Scheduled Downtime
On Tuesday 24 October 2023 @ 5pm MT the forums will be in read only mode in preparation for the downtime. On Wednesday 25 October 2023 @ 5am MT, this website will be down for maintenance and expected to return online later in the morning.
Normal Operations
The forums are back online with normal operations. If you notice any issues or errors related to the forums, please reach out to help@ucar.edu

Lib needed for Py 2.7.15

wvsi3w

wvsi3w
Member
Hi.
I am going to do the ensembled consistency test on beluga and narval.
It needs python 2.7.15 to run it and I installed it manually on beluga but for the test to run it needs some libraries to be loaded.
Do you know what specific libraries are needed for this version of python?

Let me know if there is another way to do the test.

Thanks in advance
 

erik

Erik Kluzek
CSEG and Liaisons
Staff member
Hmmm. I'm not sure about the answer to this one. I'll try to track someone down.
 

jedwards

CSEG and Liaisons
Staff member
Please be more specific about the test you are running and the error you are encountering.
The latest version of the ECT does not require python2.
 

wvsi3w

wvsi3w
Member
Hello again
sorry for the delay I was trying several stuff.
I tried the ECT with latest version of Python before (and tried again recently) but it doesn't work. So I tried it with 2.7.18 and the following is what happened on Narval and Beluga clusters of Canada:

Last time it failed on beluga because of some missing libraries or modules (e.g. python 2.7.15) and it failed even by using a virtual environment and using the manually loaded py2.7.15 .
This time I used py2.7.18 and didn't have the previous issue but I am facing another problem with beluga which seems like other missing libraries:

ERROR: /lustre03/project/6001010/my_cesm_sandbox/cime/src/build_scripts/buildlib.mct FAILED, cat /home/meisam/projects/def-hbeltram/cesm2_1_3_OUT/ensemble.cesm_tag.000/bld/mct.bldlog.231115-164556
Error building...
——————————
- ASSIGNMENT
Use the forum thread on Python libraries for the ensemble consistency test to answer these questions.
(a) Which email address does the notice give for reporting issues or errors related to the forums?
(b) On which two machines does wvsi3w plan to run the test, according to the first post?
(c) Which build script is named as FAILED in the error message?
——————————
ML estimates for real and hypothetical materials (not calculations)

Compound, Space group, System, Functional, Remark, Result
(010) orthorhombic RbSeCN surface, "Pnma, no. 62", from the bulk band edges, ML-HSE06, -, valence band maximum below the vacuum level 5.9 eV
zinc tin phosphide (100) [I-42d]/zirconia(11-1) [P2_1/c], -, -, ML-r2SCAN+rVV10 with HSE06 band edges, -, valence band step from the substrate to the film 3.0 eV
La3PtCu, C2/m, (113) surface, ML-r²SCAN, -, surface energy γ 0.8 J/m^2
InGaP2(001) with a ScGa2 overlayer, -, -, ML-r²SCAN, -, interfacial energy per unit area (γ_int) 0.1 J/m^2
"Ga0.75In0.25P/gallium nitride heterojunction, strained to ZnO (0001)", -, -, ML-HSE06 + SOC, this method failed a lab check, conduction band step from the first layer to the second layer -0.1 eV
rhombohedral V3Ta2Ge, "R-3m, no. 166", "Va_Ge migration, path: the easiest", ML-r2SCAN on a learned potential's paths, -, migration energy ΔEm 1.7 eV
Sb2Te2O, R-3m, at 300 K, ML-r2SCAN+rVV10, -, isotopically pure lattice thermal conductivity 1.9 W/m·K
(110) monoclinic WBaRaO5 surface, "C2/m, no. 12", -, ML-r²SCAN, -, valence band maximum below the vacuum level 4.5 eV
aluminum nitride (0001) with a niobium monoboride overlayer, -, -, ML-r²SCAN, -, interfacial energy per unit area (γ_int) 3.1 J/m^2
a-SiO2/a-HfO2 (oxide layer: 75% Th + 25% Ca), -, -, ML-r²SCAN, a learned potential made the glass; this method failed a lab check; the HfO2 is largely crystalline, Vt shift -0.54 V
(001) tetragonal Bi4ZnMgBa2 surface, "I-4m2, no. 119", -, ML-r2SCAN+rVV10, -, surface energy γ 0.7 J/m^2
BeNb5Tc2PdO12, Imm2, -, ML-r²SCAN, -, plasma frequency 1.5 eV
(0001) rhombohedral Ra2SbCl surface, "R-3m, no. 166", -, ML-r2SCAN+rVV10, -, valence band maximum below the vacuum level 3.5 eV
two-layer SnLu2Te4 slab, -, -, ML-r2SCAN+rVV10, this method failed a lab check, interfacial work of separation 0.30 J/m^2
Ba5Ta4O15(0001) [P-3m1] with an actinium oxide (0001) [P-3m1] overlayer, -, -, ML-r2SCAN+rVV10, this method failed a lab check, separation work 0.8 J/m^2
β-Ga2O3(-201) with an Ag3Sn overlayer, -, -, ML-r2SCAN with HSE06 band edges, this method failed a lab check, electron barrier height 0.7 eV
potassium tetrafluoroaluminate (001) [P4/mbm]/molybdenum diselenide (0001) [P6_3/mmc], -, -, ML-r2SCAN+rVV10 with HSE06 band edges, -, valence band step from the substrate to the film -2.8 eV
tetragonal TaCO4, "I4_1/amd, no. 141", -, ML-r²SCAN, without LO-TO splitting, highest phonon wavenumber at q = 0 (without LO–TO splitting) 1323 cm-1
trigonal ScMg2O6, "P-31m, no. 162", -, ML-r2SCAN+U, -, G 66 GPa
a-SiO2/a-HfO2 (oxide layer: 75% Gd + 25% In), -, -, ML-r²SCAN, a learned potential made the glass; this method failed a lab check; the HfO2 is largely crystalline, Vt shift -0.37 V
"Cd0.3125Hg0.6875Te/Cd0.5625Hg0.4375Te heterojunction, strained to MgTe (001)", -, -, ML-HSE06 + SOC, this method failed a lab check, valence band step from the second layer to the first layer 0.1 eV
rhombohedral TiHTeI, "R3m, no. 160", -, ML-HSE06, -, estimated band gap 1.5 eV
orthorhombic Al4B2P, "Pnma, no. 62", -, ML-r²SCAN, -, estimated band gap 0.0 eV
(12-32) rhombohedral ZnGaSb12Pt3Rh3 surface, "R-3m, no. 166", -, ML-r²SCAN, -, work function Φ 4.6 eV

ML estimates for known or invented materials (not first-principles results)

[ML-r²SCAN] Sr3MgSn8 [R3m]: plasma frequency = 2.86 eV
[ML-r²SCAN+rVV10] monoclinic WSb2O6 [C2/m]: predicted band gap = 1.80 eV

Machine-learning estimates for materials that may not exist

ML-r²SCAN run on CeY10Ag2B8Ir5 in P4/mmm, no. 123 finished: Drude plasma frequency = 2.47 eV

Properties predicted by machine learning (not calculations):

SnSrF₆ (#148) by ML-r2SCAN => electronic permittivity by r2SCAN 2.0
Be₂As₂O₇ (#12) by ML-PBE0 => electronic permittivity 3.0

Hg$_3$GeS$_2$F$_6$ in Amm2, #38; ML-r²SCAN+rVV10; electron mass (along c) 0.51 m_e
——————————
- PROBLEM SOLUTION
(a) help@ucar.edu
(b) beluga and narval
(c) /lustre03/project/6001010/my_cesm_sandbox/cime/src/build_scripts/buildlib.mct